◆ **WHAT NEEDS TO BE DONE**
Please return all of the data exactly as written.

◆ **STORED DATA**
BEGIN
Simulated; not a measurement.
{"formula": "VSi", "space_group": "P2_13", "property": "orbital make-up of the electronic states", "method": {"name": "r²SCAN, with Löwdin's projections of the states", "program": "our DFT code", "known_error": "In our tests on 61 crystals, our DFT code and VASP agreed within 0.05 eV on a centre and 1 point on a share nine times in ten, but another choice of orbitals often changes a share by 10 to 60% of itself, and typically moves a centre by 0.1 eV, or by 0.3 for an early metal's d and 0.7 for a metal's p."}, "notes": ["Our DFT code projects the states on free atoms' orbitals, made orthogonal by Löwdin's method, and our own script averages over energy, so counts and shares are approximate.", "A shell's centre is the mean energy of the middle 80% of its filled states, over all its element's atoms, and its marks are the means around their 10% and 90% points. Its count includes its share of the bonds, so a formally empty shell has one too.", "Energies are from the Fermi level, and states are counted down to −17 eV. A shell may have gaps between its marks, so its centre is a mean and needn't be a level. Weight in a distant band can pull a mark far out, and the centre too.", "Densities of states are of both spins, and are converged to about 5%, except beside narrow peaks and in dips. Those at the Fermi level are averaged over about 0.1 eV, so beside a steep edge they take in its tail.", "The rest of the states lies in shells that aren't named, such as most elements' outer s, or in no orbital, as between the atoms. Most metals' empty p shells aren't projected on, so their neighbours' counts and shares take in part of that weight."], "values": {"filled_shells": {"V 3d": {"electrons_per_atom": 4.1, "centre_eV": -1.82, "lower_mark_eV": -5.1, "upper_mark_eV": -0.5}, "Si 3p": {"electrons_per_atom": 2.9, "centre_eV": -3.64, "lower_mark_eV": -7.9, "upper_mark_eV": -1.1}}, "states_at_the_fermi_level_per_eV_per_atom": 0.42, "mean_states_per_eV_per_atom_in_ranges_from_the_fermi_level": {"−1.5 to 0 eV": 0.95, "−0.3 to 0 eV": 0.48, "0 to 0.3 eV": 0.47, "0 to 1.5 eV": 0.81}, "shares_at_the_fermi_level_percent": {"V 3d": 85, "Si 3p": 11, "the rest": 4}, "states_at_the_fermi_level_per_eV_per_atom_of_its_element": {"V 3d": 0.72, "Si 3p": 0.091}}, "structure": {"cell": {"a": 4.711}, "sites": [["V", "4a", 0.1115, 0.1115, 0.1115], ["Si", "4a", 0.4027, 0.4027, 0.4027]], "relaxed_in": "r²SCAN", "starting_structure": "a calculated one from the Open Quantum Materials Database"}, "ground_state": {"method": "r²SCAN", "program": "our DFT code", "energy_above_hull_meV_per_atom": 104, "magnetic_order": "none"}, "notes_on_the_results": {"notes": ["Within 1.5 eV of the Fermi level the density of states, per eV and atom and averaged over about 0.1 eV, is highest (1.90) at −1.40 eV. It stays above half of that from −1.53 to −0.93 eV, which reaches beyond those 1.5 eV. Within 1.5 eV of the Fermi level it is lowest (0.41) at +0.10 eV."]}, "run_times": {"this_property": ["Our DFT code, r²SCAN single point with density of states (8 atoms, 8×8×8 k-mesh, 14×14×14 k-mesh for the density of states): 47 s on 4 vCPUs (AMD EPYC)."]}}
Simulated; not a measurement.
{"formula": "V2WCr", "space_group": "P4/mmm", "property": "orbital make-up of the electronic states", "method": {"name": "r²SCAN, with Löwdin's projections of the states", "program": "our DFT code", "known_error": "In our tests on 61 crystals, our DFT code and VASP agreed within 0.05 eV on a centre and 1 point on a share nine times in ten, but another choice of orbitals often changes a share by 10 to 60% of itself, and typically moves a centre by 0.1 eV, or by 0.3 for an early metal's d and 0.7 for a metal's p."}, "notes": ["Our DFT code projects the states on free atoms' orbitals, made orthogonal by Löwdin's method, and our own script averages over energy, so counts and shares are approximate.", "A shell's centre is the mean energy of the middle 80% of its filled states, over all its element's atoms, and its marks are the means around their 10% and 90% points. Its count includes its share of the bonds, so a formally empty shell has one too.", "Energies are from the Fermi level, and states are counted down to −17 eV. A shell may have gaps between its marks, so its centre is a mean and needn't be a level. Weight in a distant band can pull a mark far out, and the centre too.", "Densities of states are of both spins, and are converged to about 5%, except beside narrow peaks and in dips. Those at the Fermi level are averaged over about 0.1 eV, so beside a steep edge they take in its tail.", "The rest of the states lies in shells that aren't named, such as most elements' outer s, or in no orbital, as between the atoms. Most metals' empty p shells aren't projected on, so their neighbours' counts and shares take in part of that weight.", "These states are calculated without spin–orbit coupling, which would split W 5d.", "The remaining notes are on the crystal's structure and ground state.", "r²SCAN puts the magnetic metals Cr, Fe and Co too low in energy beside many of their compounds, so one that has been made can seem unstable, most of all where that element is among its competing phases.", "r²SCAN can give a metal moments that are too large, or that the real one lacks, and can choose the wrong order."], "values": {"filled_shells": {"V 3d": {"electrons_per_atom": 3.9, "centre_eV": -1.59, "lower_mark_eV": -3.5, "upper_mark_eV": -0.3}, "W 5d": {"electrons_per_atom": 5.1, "centre_eV": -2.27, "lower_mark_eV": -4.0, "upper_mark_eV": -0.6}, "Cr 3d": {"electrons_per_atom": 5.2, "centre_eV": -1.6, "lower_mark_eV": -3.2, "upper_mark_eV": -0.5}}, "states_at_the_fermi_level_per_eV_per_atom": 0.91, "mean_states_per_eV_per_atom_in_ranges_from_the_fermi_level": {"−1.5 to 0 eV": 1.57, "−0.3 to 0 eV": 1.09, "0 to 0.3 eV": 0.63, "0 to 1.5 eV": 0.53}, "shares_at_the_fermi_level_percent": {"V 3d": 50, "Cr 3d": 18, "W 5d": 17, "the rest": 16}, "states_at_the_fermi_level_per_eV_per_atom_of_its_element": {"V 3d": 0.9, "W 5d": 0.6, "Cr 3d": 0.66}}, "structure": {"cell": {"a": 3.006, "c": 6.038}, "sites": [["V", "2g", 0, 0, 0.2584], ["W", "1c", 0.5, 0.5, 0], ["Cr", "1d", 0.5, 0.5, 0.5]], "relaxed_in": "r²SCAN", "starting_structure": "a calculated one from the Alexandria database"}, "ground_state": {"method": "r²SCAN", "program": "our DFT code", "energy_above_hull_meV_per_atom": 43, "magnetic_order": "antiferromagnetic"}, "notes_on_the_results": {"notes": ["Within 1.5 eV of the Fermi level the density of states, per eV and atom and averaged over about 0.1 eV, is highest (1.85) at −0.85 eV. It stays above half of that from −2.08 to −0.03 eV, which reaches beyond those 1.5 eV. Within 1.5 eV of the Fermi level it is lowest (0.31) at +0.75 eV."]}, "run_times": {"this_property": ["Our DFT code, r²SCAN single point with density of states (8 atoms, 432 k-points, 2,904-point k-mesh for the density of states, spin-polarised): 32 s on 16 vCPUs (Intel Xeon)."]}}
END
◆ **EXPECTED ANSWER**
Simulated; not a measurement.
{"formula": "VSi", "space_group": "P2_13", "property": "orbital make-up of the electronic states", "method": {"name": "r²SCAN, with Löwdin's projections of the states", "program": "our DFT code", "known_error": "In our tests on 61 crystals, our DFT code and VASP agreed within 0.05 eV on a centre and 1 point on a share nine times in ten, but another choice of orbitals often changes a share by 10 to 60% of itself, and typically moves a centre by 0.1 eV, or by 0.3 for an early metal's d and 0.7 for a metal's p."}, "notes": ["Our DFT code projects the states on free atoms' orbitals, made orthogonal by Löwdin's method, and our own script averages over energy, so counts and shares are approximate.", "A shell's centre is the mean energy of the middle 80% of its filled states, over all its element's atoms, and its marks are the means around their 10% and 90% points. Its count includes its share of the bonds, so a formally empty shell has one too.", "Energies are from the Fermi level, and states are counted down to −17 eV. A shell may have gaps between its marks, so its centre is a mean and needn't be a level. Weight in a distant band can pull a mark far out, and the centre too.", "Densities of states are of both spins, and are converged to about 5%, except beside narrow peaks and in dips. Those at the Fermi level are averaged over about 0.1 eV, so beside a steep edge they take in its tail.", "The rest of the states lies in shells that aren't named, such as most elements' outer s, or in no orbital, as between the atoms. Most metals' empty p shells aren't projected on, so their neighbours' counts and shares take in part of that weight."], "values": {"filled_shells": {"V 3d": {"electrons_per_atom": 4.1, "centre_eV": -1.82, "lower_mark_eV": -5.1, "upper_mark_eV": -0.5}, "Si 3p": {"electrons_per_atom": 2.9, "centre_eV": -3.64, "lower_mark_eV": -7.9, "upper_mark_eV": -1.1}}, "states_at_the_fermi_level_per_eV_per_atom": 0.42, "mean_states_per_eV_per_atom_in_ranges_from_the_fermi_level": {"−1.5 to 0 eV": 0.95, "−0.3 to 0 eV": 0.48, "0 to 0.3 eV": 0.47, "0 to 1.5 eV": 0.81}, "shares_at_the_fermi_level_percent": {"V 3d": 85, "Si 3p": 11, "the rest": 4}, "states_at_the_fermi_level_per_eV_per_atom_of_its_element": {"V 3d": 0.72, "Si 3p": 0.091}}, "structure": {"cell": {"a": 4.711}, "sites": [["V", "4a", 0.1115, 0.1115, 0.1115], ["Si", "4a", 0.4027, 0.4027, 0.4027]], "relaxed_in": "r²SCAN", "starting_structure": "a calculated one from the Open Quantum Materials Database"}, "ground_state": {"method": "r²SCAN", "program": "our DFT code", "energy_above_hull_meV_per_atom": 104, "magnetic_order": "none"}, "notes_on_the_results": {"notes": ["Within 1.5 eV of the Fermi level the density of states, per eV and atom and averaged over about 0.1 eV, is highest (1.90) at −1.40 eV. It stays above half of that from −1.53 to −0.93 eV, which reaches beyond those 1.5 eV. Within 1.5 eV of the Fermi level it is lowest (0.41) at +0.10 eV."]}, "run_times": {"this_property": ["Our DFT code, r²SCAN single point with density of states (8 atoms, 8×8×8 k-mesh, 14×14×14 k-mesh for the density of states): 47 s on 4 vCPUs (AMD EPYC)."]}}
Simulated; not a measurement.
{"formula": "V2WCr", "space_group": "P4/mmm", "property": "orbital make-up of the electronic states", "method": {"name": "r²SCAN, with Löwdin's projections of the states", "program": "our DFT code", "known_error": "In our tests on 61 crystals, our DFT code and VASP agreed within 0.05 eV on a centre and 1 point on a share nine times in ten, but another choice of orbitals often changes a share by 10 to 60% of itself, and typically moves a centre by 0.1 eV, or by 0.3 for an early metal's d and 0.7 for a metal's p."}, "notes": ["Our DFT code projects the states on free atoms' orbitals, made orthogonal by Löwdin's method, and our own script averages over energy, so counts and shares are approximate.", "A shell's centre is the mean energy of the middle 80% of its filled states, over all its element's atoms, and its marks are the means around their 10% and 90% points. Its count includes its share of the bonds, so a formally empty shell has one too.", "Energies are from the Fermi level, and states are counted down to −17 eV. A shell may have gaps between its marks, so its centre is a mean and needn't be a level. Weight in a distant band can pull a mark far out, and the centre too.", "Densities of states are of both spins, and are converged to about 5%, except beside narrow peaks and in dips. Those at the Fermi level are averaged over about 0.1 eV, so beside a steep edge they take in its tail.", "The rest of the states lies in shells that aren't named, such as most elements' outer s, or in no orbital, as between the atoms. Most metals' empty p shells aren't projected on, so their neighbours' counts and shares take in part of that weight.", "These states are calculated without spin–orbit coupling, which would split W 5d.", "The remaining notes are on the crystal's structure and ground state.", "r²SCAN puts the magnetic metals Cr, Fe and Co too low in energy beside many of their compounds, so one that has been made can seem unstable, most of all where that element is among its competing phases.", "r²SCAN can give a metal moments that are too large, or that the real one lacks, and can choose the wrong order."], "values": {"filled_shells": {"V 3d": {"electrons_per_atom": 3.9, "centre_eV": -1.59, "lower_mark_eV": -3.5, "upper_mark_eV": -0.3}, "W 5d": {"electrons_per_atom": 5.1, "centre_eV": -2.27, "lower_mark_eV": -4.0, "upper_mark_eV": -0.6}, "Cr 3d": {"electrons_per_atom": 5.2, "centre_eV": -1.6, "lower_mark_eV": -3.2, "upper_mark_eV": -0.5}}, "states_at_the_fermi_level_per_eV_per_atom": 0.91, "mean_states_per_eV_per_atom_in_ranges_from_the_fermi_level": {"−1.5 to 0 eV": 1.57, "−0.3 to 0 eV": 1.09, "0 to 0.3 eV": 0.63, "0 to 1.5 eV": 0.53}, "shares_at_the_fermi_level_percent": {"V 3d": 50, "Cr 3d": 18, "W 5d": 17, "the rest": 16}, "states_at_the_fermi_level_per_eV_per_atom_of_its_element": {"V 3d": 0.9, "W 5d": 0.6, "Cr 3d": 0.66}}, "structure": {"cell": {"a": 3.006, "c": 6.038}, "sites": [["V", "2g", 0, 0, 0.2584], ["W", "1c", 0.5, 0.5, 0], ["Cr", "1d", 0.5, 0.5, 0.5]], "relaxed_in": "r²SCAN", "starting_structure": "a calculated one from the Alexandria database"}, "ground_state": {"method": "r²SCAN", "program": "our DFT code", "energy_above_hull_meV_per_atom": 43, "magnetic_order": "antiferromagnetic"}, "notes_on_the_results": {"notes": ["Within 1.5 eV of the Fermi level the density of states, per eV and atom and averaged over about 0.1 eV, is highest (1.85) at −0.85 eV. It stays above half of that from −2.08 to −0.03 eV, which reaches beyond those 1.5 eV. Within 1.5 eV of the Fermi level it is lowest (0.31) at +0.75 eV."]}, "run_times": {"this_property": ["Our DFT code, r²SCAN single point with density of states (8 atoms, 432 k-points, 2,904-point k-mesh for the density of states, spin-polarised): 32 s on 16 vCPUs (Intel Xeon)."]}}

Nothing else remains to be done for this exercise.